Typical. Typical 1979. The Mets averaged 11,433 in paid attendance each time they opened Gates E through A that year, 69 times in all. That includes one tie — The Fog Game of May 25 that was called in the eleventh — and thirteen doubleheaders, only four of which were scheduled ahead of time. A lot of fog and rain descended on Shea Stadium in 1979, and it kept the fans away in proverbial droves. In fact, the more the Mets played, the less the fans came. Weather forced the Mets into four doubleheaders in a five-day span in September. The paid attendance for each buy one/get two special was 4,233; 4,973; 4,229; and, on a Saturday, 8,492.
If you used 1979 and its indelible total attendance of 788,905 as your gauge, you’d wonder why the Mets would build their next stadium with as many as 42,000 seats. It’s not like you’d ever use more than two-thirds of them.
Ever.
That 28,313 on June 16 was the top attendance of 1979. It beat, by 59 souls, the crowd that bought (and used) tickets for Old Timers Day, which was a relatively huge deal in ’79 because it was the tenth anniversary of ’69, which looked enormous in the rearview mirror considering how small 1979 was.
But 1979 blew up on June 16. Literally. It was Fireworks Night at Shea Stadium, the first one.

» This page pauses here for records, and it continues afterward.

Relaxed structures: AuSbTe2

Films of AuSbTe2 with (11-20) faces were cut to different thicknesses. Each has the bulk's composition, and bare surfaces. The in-plane lattice was held at the bulk's, and all atoms relaxed.

AuSbTe2 (R3m), relaxed in PBEsol (VASP):
{"group": "R3m", "cell": {"a": 4.145, "c": 21.28}, "sites": [["Au", "3a", 0, 0, 0.625], ["Sb", "3a", 0, 0, 0.363], ["Te", "3a", 0, 0, 0.1205], ["Te", "3a", 0, 0, 0.8914]]}

The (11-20) surface of AuSbTe2 (R3m), 4.2 Å film, relaxed in PBEsol (VASP):
8
Lattice="7.4876 0.0117 0 -2.3046 6.7984 0 0 0 15.0781" pbc="T T F"
Te 3.795 2.278 6.348
Te 1.224 4.833 6.547
Sb 6.401 0.459 6.934
Au -1.055 6.051 7.362
Au 0.097 2.652 7.716
Sb 5.249 3.859 8.144
Te 2.377 1.433 8.531
Te 2.643 5.677 8.73

The (11-20) surface of AuSbTe2 (R3m), 6.2 Å film, relaxed in PBEsol (VASP):
12
Lattice="7.4876 0.0117 0 -2.3046 6.7984 0 0 0 17.1562" pbc="T T F"
Te 3.848 2.52 6.473
Te 0.888 4.171 6.458
Sb 6.628 0.927 6.751
Au -1.067 5.969 6.768
Te 2.446 0.965 8.578
Au 0.1 2.631 8.578
Sb 5.146 4.118 8.578
Te 2.809 5.972 8.578
Sb 6.628 0.927 10.405
Au -1.067 5.969 10.388
Te 3.848 2.52 10.683
Te 0.888 4.171 10.698

The (11-20) surface of AuSbTe2 (R3m), 8.3 Å film, relaxed in PBEsol (VASP):
16
Lattice="7.4876 0.0117 0 -2.3046 6.7984 0 0 0 19.2343" pbc="T T F"
Te 0.659 3.513 5.693
Sb 6.317 1.3 6.432
Te 3.928 2.803 6.478
Au -0.128 5.553 7.067
Au 0.025 2.704 8.417
Te 2.736 6.204 8.487
Sb 5.175 4.385 8.623
Te 2.021 0.778 8.708
Te 0.869 4.178 10.527
Sb 6.327 0.986 10.611
Te 3.889 2.805 10.748
Au -1.127 6.103 10.817
Au 1.024 2.153 12.167
Sb 5.165 4.699 12.802
Te 2.775 6.203 12.756
Te 1.811 0.114 13.541

Relaxed structures: LiNbO3

One point defect at a time was put into LiNbO3: Li vacancy; Nb-on-Li antisite; Li interstitial. The perfect cell has 40 atoms. Its lattice was held, and the atoms relaxed.

A neutral Li vacancy in LiNbO3 (R3c), 40-atom cell, spin-polarized, relaxed in r2SCAN (VASP):
{"group": "R3", "cell": {"a": 10.262, "c": 13.88}, "sites": [["Li", "3a", 0, 0, 0.2218], ["Li", "9b", 0.1663, 0.3341, 0.0505], ["Li", "9b", 0.169, 0.8306, 0.5494], ["Nb", "3a", 0, 0, 0.0005], ["Nb", "3a", 0, 0, 0.5032], ["Nb", "9b", 0.1674, 0.3363, 0.8354], ["Nb", "9b", 0.1688, 0.8291, 0.3339], ["O", "9b", 0.0206, 0.3508, 0.9378], ["O", "9b", 0.022, 0.1689, 0.4339], ["O", "9b", 0.0226, 0.6688, 0.4357], ["O", "9b", 0.0235, 0.8513, 0.9369], ["O", "9b", 0.14, 0.4629, 0.4401], ["O", "9b", 0.1491, 0.6721, 0.9382], ["O", "9b", 0.1594, 0.0152, 0.1043], ["O", "9b", 0.1642, 0.1505, 0.5979]]}

A neutral Nb-on-Li antisite in LiNbO3 (R3c), 40-atom cell, relaxed in r2SCAN (VASP):
{"group": "R3", "cell": {"a": 10.262, "c": 13.88}, "sites": [["Li", "3a", 0, 0, 0.2185], ["Li", "9b", 0.0011, 0.5038, 0.7205], ["Li", "9b", 0.169, 0.829, 0.5509], ["Nb", "3a", 0, 0, 0], ["Nb", "3a", 0, 0, 0.5013], ["Nb", "3a", 0, 0, 0.6959], ["Nb", "9b", 0.0021, 0.4942, 0.0062], ["Nb", "9b", 0.1669, 0.8228, 0.8392], ["O", "9b", 0.0156, 0.3467, 0.9346], ["O", "9b", 0.0195, 0.173, 0.4326], ["O", "9b", 0.023, 0.8508, 0.9376], ["O", "9b", 0.0233, 0.6721, 0.4372], ["O", "9b", 0.1503, 0.6742, 0.936], ["O", "9b", 0.1579, 0.4892, 0.4385], ["O", "9b", 0.1604, 0.014, 0.1039], ["O", "9b", 0.1632, 0.1562, 0.5995]]}

A neutral Nb-on-Li antisite in LiNbO3 (R3c), 40-atom cell, relaxed in PBEsol (Quantum ESPRESSO):
{"group": "R3", "cell": {"a": 10.268, "c": 13.826}, "sites": [["Li", "3a", 0, 0, 0.2226], ["Li", "9b", 0.0023, 0.5064, 0.7207], ["Li", "9b", 0.1688, 0.8271, 0.5524], ["Nb", "3a", 0, 0, 0.0015], ["Nb", "3a", 0, 0, 0.4994], ["Nb", "3a", 0, 0, 0.6964], ["Nb", "9b", 0.1606, 0.3342, 0.3405], ["Nb", "9b", 0.1687, 0.8243, 0.8406], ["O", "9b", 0.0154, 0.3471, 0.9333], ["O", "9b", 0.0204, 0.1725, 0.4302], ["O", "9b", 0.0248, 0.852, 0.9383], ["O", "9b", 0.0266, 0.6716, 0.4362], ["O", "9b", 0.146, 0.6723, 0.9353], ["O", "9b", 0.1598, 0.4918, 0.4388], ["O", "9b", 0.1599, 0.0138, 0.104], ["O", "9b", 0.1602, 0.1536, 0.5983]]}

A neutral Li interstitial in LiNbO3 (R3c), 40-atom cell, relaxed in r2SCAN (VASP):
{"group": "R3", "cell": {"a": 10.262, "c": 13.88}, "sites": [["Li", "3a", 0, 0, 0.2338], ["Li", "3a", 0, 0, 0.6884], ["Li", "3a", 0, 0, 0.841], ["Li", "9b", 0, 0.499, 0.2192], ["Li", "9b", 0.1666, 0.3345, 0.0531], ["Nb", "3a", 0, 0, 0.0237], ["Nb", "3a", 0, 0, 0.4946], ["Nb", "9b", 0.0067, 0.5076, 0.5074], ["Nb", "9b", 0.169, 0.8299, 0.3349], ["O", "9b", 0.0199, 0.3512, 0.9363], ["O", "9b", 0.0207, 0.671, 0.4362], ["O", "9b", 0.0218, 0.1731, 0.4344], ["O", "9b", 0.0238, 0.8578, 0.9338], ["O", "9b", 0.1474, 0.6722, 0.938], ["O", "9b", 0.1594, 0.1443, 0.6], ["O", "9b", 0.1596, 0.4866, 0.4365], ["O", "9b", 0.1656, 0.017, 0.1047]]}

Relaxed structures: W5Mo2

Films of W5Mo2 with (100) faces were cut to different thicknesses. Each has the bulk's composition, and bare surfaces. The in-plane lattice was held at the bulk's, and all atoms relaxed.

The (100) surface of W5Mo2 (Fmmm), 4.8 Å film, relaxed in PBE:
21
Lattice="4.4908 0 0 -2.2454 15.7437 0 0 0 16.1768" pbc="T T F"
W 2.245 0 6.523
W 0 1.942 6.529
W 2.245 13.801 6.529
W 2.245 4.703 6.735
Mo 0 6.325 6.744
Mo 2.245 9.419 6.744
W 0 11.041 6.735
W 0 0 8.088
W 2.245 2.142 8.088
W 0 4.124 8.088
Mo 2.245 6.869 8.088
Mo 0 8.874 8.088
W 2.245 11.62 8.088
W 0 13.602 8.088
W 2.245 4.703 9.442
Mo 0 6.325 9.432
Mo 2.245 9.419 9.432
W 0 11.041 9.442
W 0 1.942 9.648
W 2.245 13.801 9.648
W 2.245 0 9.654

The (100) surface of W5Mo2 (Fmmm), 6.4 Å film, relaxed in PBE:
28
Lattice="4.4908 0 0 -2.2454 15.7437 0 0 0 17.7652" pbc="T T F"
W 2.245 0 6.627
W 0 2.524 6.6
W 2.245 4.24 6.596
W 0 11.504 6.596
W 2.245 13.219 6.6
Mo 0 6.694 6.684
Mo 2.245 9.05 6.684
W 0 0 7.967
Mo 2.245 6.801 7.989
Mo 0 8.942 7.989
W 2.245 2.179 8.07
W 0 4.552 8.083
W 2.245 11.191 8.083
W 0 13.564 8.07
W 0 2.179 9.695
W 2.245 4.552 9.682
W 0 11.191 9.682
W 2.245 13.564 9.695
W 2.245 0 9.798
Mo 0 6.801 9.776
Mo 2.245 8.942 9.776
W 0 0 11.138
Mo 2.245 6.694 11.082
Mo 0 9.05 11.082
W 2.245 2.524 11.165
W 0 4.24 11.169
W 2.245 11.504 11.169
W 0 13.219 11.165

The (100) surface of W5Mo2 (Fmmm), 7.9 Å film, relaxed in PBE:
35
Lattice="4.4908 0 0 -2.2454 15.7437 0 0 0 19.3536" pbc="T T F"
W 2.245 0 6.623
W 0 2.105 6.622
W 2.245 4.769 6.628
Mo 0 6.475 6.596
Mo 2.245 9.268 6.596
W 0 10.975 6.628
W 2.245 13.638 6.622
W 2.245 2.26 8.038
W 0 13.484 8.038
W 0 0 8.094
W 0 4.455 8.084
Mo 2.245 6.783 8.092
Mo 0 8.961 8.092
W 2.245 11.288 8.084
W 2.245 0 9.677
W 0 2.232 9.677
W 2.245 4.51 9.677
Mo 0 6.721 9.677
Mo 2.245 9.023 9.677
W 0 11.234 9.677
W 2.245 13.512 9.677
W 0 0 11.259
W 2.245 2.26 11.315
W 0 4.455 11.27
Mo 2.245 6.783 11.261
Mo 0 8.961 11.261
W 2.245 11.288 11.27
W 0 13.484 11.315
W 2.245 0 12.731
W 0 2.105 12.732
W 2.245 4.769 12.726
W 0 10.975 12.726
W 2.245 13.638 12.732
Mo 0 6.475 12.758
Mo 2.245 9.268 12.758

Relaxed structures: InAs

In strained InAs, one As atom in 16 was replaced by Si, P or S. All runs used one cell of 32 atoms, in which the atoms and the lattice normal to the strained plane relaxed.

Si substituting for As in InAs (I-4m2), under -3% of biaxial strain in the (001) plane, 1 in 16, relaxed in PBEsol:
{"group": "I-42m", "cell": {"a": 11.81, "c": 12.551}, "sites": [["As", "2b", 0, 0, 0.5], ["As", "4c", 0, 0.5, 0], ["As", "8i", 0.25, 0.25, 0.0011], ["As", "16j", 0.0016, 0.2498, 0.2498], ["In", "8i", 0.1215, 0.1215, 0.1219], ["In", "8i", 0.1248, 0.1248, 0.6261], ["In", "16j", 0.1248, 0.374, 0.8752], ["Si", "2a", 0, 0, 0]]}

P substituting for As in InAs (I-4m2), under -3% of biaxial strain in the (001) plane, 1 in 16, relaxed in PBEsol:
{"group": "I-42m", "cell": {"a": 11.81, "c": 12.524}, "sites": [["As", "2b", 0, 0, 0.5], ["As", "4c", 0, 0.5, 0], ["As", "8i", 0.2492, 0.2492, 0.0001], ["As", "16j", 0.0003, 0.2489, 0.249], ["In", "8i", 0.122, 0.122, 0.1218], ["In", "8i", 0.1254, 0.1254, 0.6251], ["In", "16j", 0.125, 0.3745, 0.3745], ["P", "2a", 0, 0, 0]]}

S substituting for As in InAs (I-4m2), under -3% of biaxial strain in the (001) plane, 1 in 16, relaxed in PBEsol:
{"group": "I-42m", "cell": {"a": 11.81, "c": 12.629}, "sites": [["As", "2b", 0, 0, 0.5], ["As", "4c", 0, 0.5, 0], ["As", "8i", 0.2481, 0.2481, 0.9987], ["As", "16j", 0.0017, 0.2494, 0.7502], ["In", "8i", 0.1249, 0.1249, 0.1264], ["In", "8i", 0.126, 0.126, 0.6235], ["In", "16j", 0.1241, 0.3748, 0.3745], ["S", "2a", 0, 0, 0]]}

Relaxed structures: Ba2AuO2Cl

In Ba2AuO2Cl, a fraction x of the Au atoms was replaced by Cu. Every composition used one cell of 12 atoms with 2 of these sites, and the atoms and the lattice relaxed.

Ba2AuO2Cl (R-3m), relaxed in LDA+U (SIESTA):
{"group": "R-3m", "cell": {"a": 4.224, "c": 28.072}, "sites": [["Au", "3a", 0, 0, 0], ["Ba", "6c", 0, 0, 0.2418], ["Cl", "3b", 0, 0, 0.5], ["O", "6c", 0, 0, 0.0707]]}

Ba4CuAuO4Cl2 (C2/m), relaxed in PBEsol (our DFT code):
{"group": "C2/m", "cell": {"a": 19.065, "b": 4.253, "c": 7.366, "beta": 97.37}, "sites": [["Au", "2d", 0, 0.5, 0.5], ["Ba", "4i", 0.1325, 0.5, 0.8812], ["Ba", "4i", 0.1356, 0, 0.3747], ["Cl", "4i", 0.2499, 0, 0.7555], ["Cu", "2a", 0, 0, 0], ["O", "4i", 0.0945, 0, 0.0322], ["O", "4i", 0.1051, 0.5, 0.5348]]}

Ba4CuAuO4Cl2 (C2/m), relaxed in r2SCAN (our DFT code):
{"group": "C2/m", "cell": {"a": 19.277, "b": 4.3, "c": 7.445, "beta": 97.33}, "sites": [["Au", "2d", 0, 0.5, 0.5], ["Ba", "4i", 0.1317, 0.5, 0.881], ["Ba", "4i", 0.1349, 0, 0.3747], ["Cl", "4i", 0.2499, 0, 0.7555], ["Cu", "2a", 0, 0, 0], ["O", "4i", 0.0937, 0, 0.0322], ["O", "4i", 0.1046, 0.5, 0.5347]]}

Ba4CuAuO4Cl2 (C2/m), relaxed in HISS (our DFT code):
{"group": "C2/m", "cell": {"a": 19.454, "b": 4.263, "c": 7.383, "beta": 97.27}, "sites": [["Au", "2d", 0, 0.5, 0.5], ["Ba", "4i", 0.1326, 0.5, 0.8812], ["Ba", "4i", 0.1357, 0, 0.3745], ["Cl", "4i", 0.2499, 0, 0.755], ["Cu", "2a", 0, 0, 0], ["O", "4i", 0.0933, 0, 0.0317], ["O", "4i", 0.1028, 0.5, 0.5336]]}

Ba4CuAuO4Cl2 (C2/m), relaxed in LDA+U (SIESTA):
{"group": "C2/m", "cell": {"a": 18.759, "b": 4.201, "c": 7.278, "beta": 97.37}, "sites": [["Au", "2d", 0, 0.5, 0.5], ["Ba", "4i", 0.1343, 0.5, 0.8828], ["Ba", "4i", 0.1373, 0, 0.3754], ["Cl", "4i", 0.2494, 0, 0.7547], ["Cu", "2a", 0, 0, 0], ["O", "4i", 0.0959, 0, 0.0333], ["O", "4i", 0.1067, 0.5, 0.5361]]}

Ba2CuO2Cl (R-3m), relaxed in HSE06 (our DFT code):
{"group": "R-3m", "cell": {"a": 4.258, "c": 28.766}, "sites": [["Ba", "6c", 0, 0, 0.2455], ["Cl", "3b", 0, 0, 0.5], ["Cu", "3a", 0, 0, 0], ["O", "6c", 0, 0, 0.0626]]}

Ba2CuO2Cl (R-3m), relaxed in r2SCAN (our DFT code):
{"group": "R-3m", "cell": {"a": 4.282, "c": 28.381}, "sites": [["Ba", "6c", 0, 0, 0.2456], ["Cl", "3b", 0, 0, 0.5], ["Cu", "3a", 0, 0, 0], ["O", "6c", 0, 0, 0.063]]}

Ba2CuO2Cl (started in R-3m), relaxed in HISS (our DFT code):
{"group": "C2/m", "cell": {"a": 7.348, "b": 4.243, "c": 9.872, "beta": 104.37}, "sites": [["Ba", "4i", 0.245, 0, 0.7349], ["Cl", "2d", 0, 0.5, 0.5], ["Cu", "2a", 0, 0, 0], ["O", "4i", 0.0626, 0, 0.1878]]}

Ba2CuO2Cl (started in R-3m), relaxed in LDA+U (SIESTA):
{"group": "C2/m", "cell": {"a": 7.234, "b": 4.177, "c": 9.575, "beta": 104.6}, "sites": [["Ba", "4i", 0.2438, 0, 0.7313], ["Cl", "2d", 0, 0.5, 0.5], ["Cu", "2a", 0, 0, 0], ["O", "4i", 0.0641, 0, 0.1925]]}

How could the Mets resist? They had seen firsthand how successful Fireworks Night was in Philadelphia where they provided the opposition on the Fourth of July in 1977. Fireworks Night was enormous at the Vet, never more so than in ’77 when the Phils sizzled and the Mets fizzled while 63,283 bore witness. 63,283? That was practically a week’s worth of business at Shea in the late ’70s.
So the de Roulet Mets got an unlikely promotional clue and scheduled their own. They even borrowed from the Phillies’ playbook and scheduled a team that wasn’t much of a challenge or a draw: the Braves. In 1979, the Braves were the Western Division’s equivalent of the Mets. Then again, it wasn’t like anybody was showing up at Shea to see any opponent in particular. The Mets were a very effective repellent against frontrunning.
But fireworks created a crowd. 28,313 thought Fireworks Night was worth the hassle entailed by putting up with the 1979 Mets and the 1979 Braves. Kevin Kobel made the fuss as minimal as possible by taking only 1:57 to outduel Mickey Mahler. And then…
KABOOM!
It wasn’t a premature attempt to implode Shea. It was the Grucci Brothers (proclaimed for weeks in advance by Murph, Ralph and Steve Albert as the best there were) in action. Fireworks lit up the sky over Flushing. The fans oohed and aahed. Then everybody left and not very many of them would come back to take direct part in the segment of the 63-99 campaign that remained.
But Fireworks Night would return. It was a hit in New York like it was a hit in Philadelphia. Over the years, Fireworks Night maintained its place as the volcanic glass in the Shea hayfield. The Mets in any given season might not be very good and they might not appeal to too many people, but folks would show up for those colored lights, for those resounding bangs, for whatever it is that makes people stare up at the artificially bright night in fascination.
July 6, 1980: Fireworks Night vs. Montreal draws 51,097.
Night before? 12,585.
Day after? 21,880.
July 5, 1982: Fireworks Night vs. L.A. draws 38,270.
Day before? 20,897.
Night after? 20,816.
July 3, 1993: Fireworks Night vs. San Fran draws 44,160.
Night before? 20,811.
Day after? 22,641.
By ’93, incidentally, attendance figures became a bit of a sham as it began to reflect tickets sold (formerly the American League standard), not paying customers who bothered to appear. But there were always more fans — Mets fans, fireworks fans, spectacle fans — who materialized for Fireworks Night at Shea than there were for the generally lousy baseball in those years. More showed up than for the first Fireworks Night in ’79 because you couldn’t have less.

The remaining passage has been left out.